There's a lot of stuff in the show about Haring's celebrity status.  We see him posed with Warhol, Dolly Parton, and Madonna.  He made a painted leather suede outfit for a Madonna tour -- we see the singer rolling around on stage in the sheath of this painted garment.  Haring was the artist in residence at the Walker in 1984 and made a large mural for the museum.  He also made voluminous posters, stickers, and all sorts of other ephemeral things -- all of these things bearing the imprint of his unique sensibility.  

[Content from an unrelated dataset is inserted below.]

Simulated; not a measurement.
{"formula": "Sr2Mg(BO3)2", "space_group": "R-3m", "property": "refractive index and optical absorption", "method": {"name": "r²SCAN by independent particles, moved to HSE06's gap, without excitons, local fields, phonons or spin–orbit coupling", "program": "dft", "known_error": "In our tests on 54 crystals with direct gaps over 1.2 eV, it missed the refractive index measured below the gap by 3% on average, while Abbe numbers were about a quarter too high, and absorption near the edge was often only half the measured."}, "notes": ["The onsets share the error of HSE06's gap. In our tests on 19 crystals other than halides to which it gave over 6 eV, HSE06 missed the measured gap, mostly an edge of absorption, by 0.65 eV on average, and was usually too narrow.", "The remaining notes are on the crystal's structure and ground state.", "The gap in r²SCAN is typically 20 to 30% too narrow, by our tests."], "caution": "The crystal's structure or ground state is in some doubt; see the notes after the results.", "values": {"refractive_index_at_long_wavelengths": 1.72, "electronic_permittivity": 2.96, "refractive_index_at_589_nm": 1.74, "refractive_index_at_589_nm_by_polarisation": {"across c": 1.76, "along c": 1.69}, "birefringence_at_long_wavelengths": 0.074, "birefringence_at_589_nm": 0.077, "abbe_number": 65, "onset_of_direct_absorption_at_1_per_μm_eV": 7.26, "onset_above_band_gap_eV": 1.07, "onset_of_direct_absorption_at_10_per_μm_eV": 7.81, "direct_absorption_at_589_nm_per_μm": 0, "efficiency_of_an_ideal_solar_cell_0.5_μm_thick_by_direct_absorption_percent": 0.0}, "structure": {"cell": {"a": 5.189, "c": 15.957}, "sites": [["Sr", "6c", 0, 0, 0.2207], ["Mg", "3a", 0, 0, 0], ["B", "6c", 0, 0, 0.4145], ["O", "18h", 0.1534, 0.8466, 0.5858]], "relaxed_in": "r²SCAN", "starting_structure": "a calculated one from the Open Quantum Materials Database"}, "ground_state": {"method": "r²SCAN", "program": "dft", "energy_above_hull_meV_per_atom": 14, "magnetic_order": "none"}, "notes_on_the_results": {"notes": ["Every transition is moved up by 1.01 eV, which makes the least direct gap 6.19 eV, as in HSE06. That is also its band gap.", "The transition across r²SCAN's least direct gap, at Γ, is forbidden or nearly so: its Kane energy 2|p|²/m is under 0.01 eV. The first transition at that point whose mean Kane energy is 1 eV or more lies 1.05 eV higher.", "Direct absorption that is under 1 per μm, but can still matter in a thick piece, begins at the least direct gap of 6.19 eV.", "Some polarisation reaches 1 per μm at 7.25 eV, and at 7.80 eV all of them do, a spread of 0.56 eV. By axis, it is first reached at 7.25 eV across c and 7.80 eV along c.", "Up to 13 eV, the mean ε₂, smoothed by 0.1 eV, has peaks of 4.3 at 10.1 eV and 3.0 at 12.3 eV.", "The remaining notes are on the crystal's structure and ground state.", "The crystal lies 14 meV per atom above another structure of this formula, a measured one (COD 2215221) in space group C2/m."]}, "run_times": {"this_property": ["HSE06 single point (11 atoms, 50 k-points): 6 s on 16 vCPUs (AMD EPYC).", "r²SCAN single point with independent-particle optics (11 atoms, 196 k-points, 76 bands, k·p interpolation between the k-points): 26 s on 4 vCPUs (AMD EPYC).", "r²SCAN single point with independent-particle optics (11 atoms, 196 k-points, 1 k-point for the optics, 30 empty bands): 8 s on 4 vCPUs (AMD EPYC).", "Together these used 3.9 vCPU-minutes."]}}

Haring's style was forged in response to the conditions of making subway graffiti in the late seventies.  He uses a very broad, assured line -- he paints with bold gestures so that the lines can be readily applied; that is, the image has to be completed before the cops arrive.  The broad lines outlining his images are not leaden however, but have a vibrant energy -- they are coiled, tense forms full of kinetic energy.  Furthermore, the clarity of his imagery is a response to creating pictures made to be seen through the window of a speeding subway train.  Later, Haring has to complicate his original pictorial impulse which is to communicate at a great distance and with viewers expected to behold the image for only a second or so.  This complication results in Haring nesting his icons very close to one another, creating jigsaws full of disparate pictograms, and, then, marking the surface with ribbon mazes.  God only knows what Haring would have accomplished had he survived the AIDS epidemic.  

Haring said in an interview a couple years before his untimely death:  "Amazing how many things one can produce if you live long enough.  I mean I've barely created ten years of serious work. Imagine 50 years.  I would love to live to be 50 years old. Imagine, hardly seems possible...."  Haring proclaimed;  "The public has a right to Art.  Art is for everybody."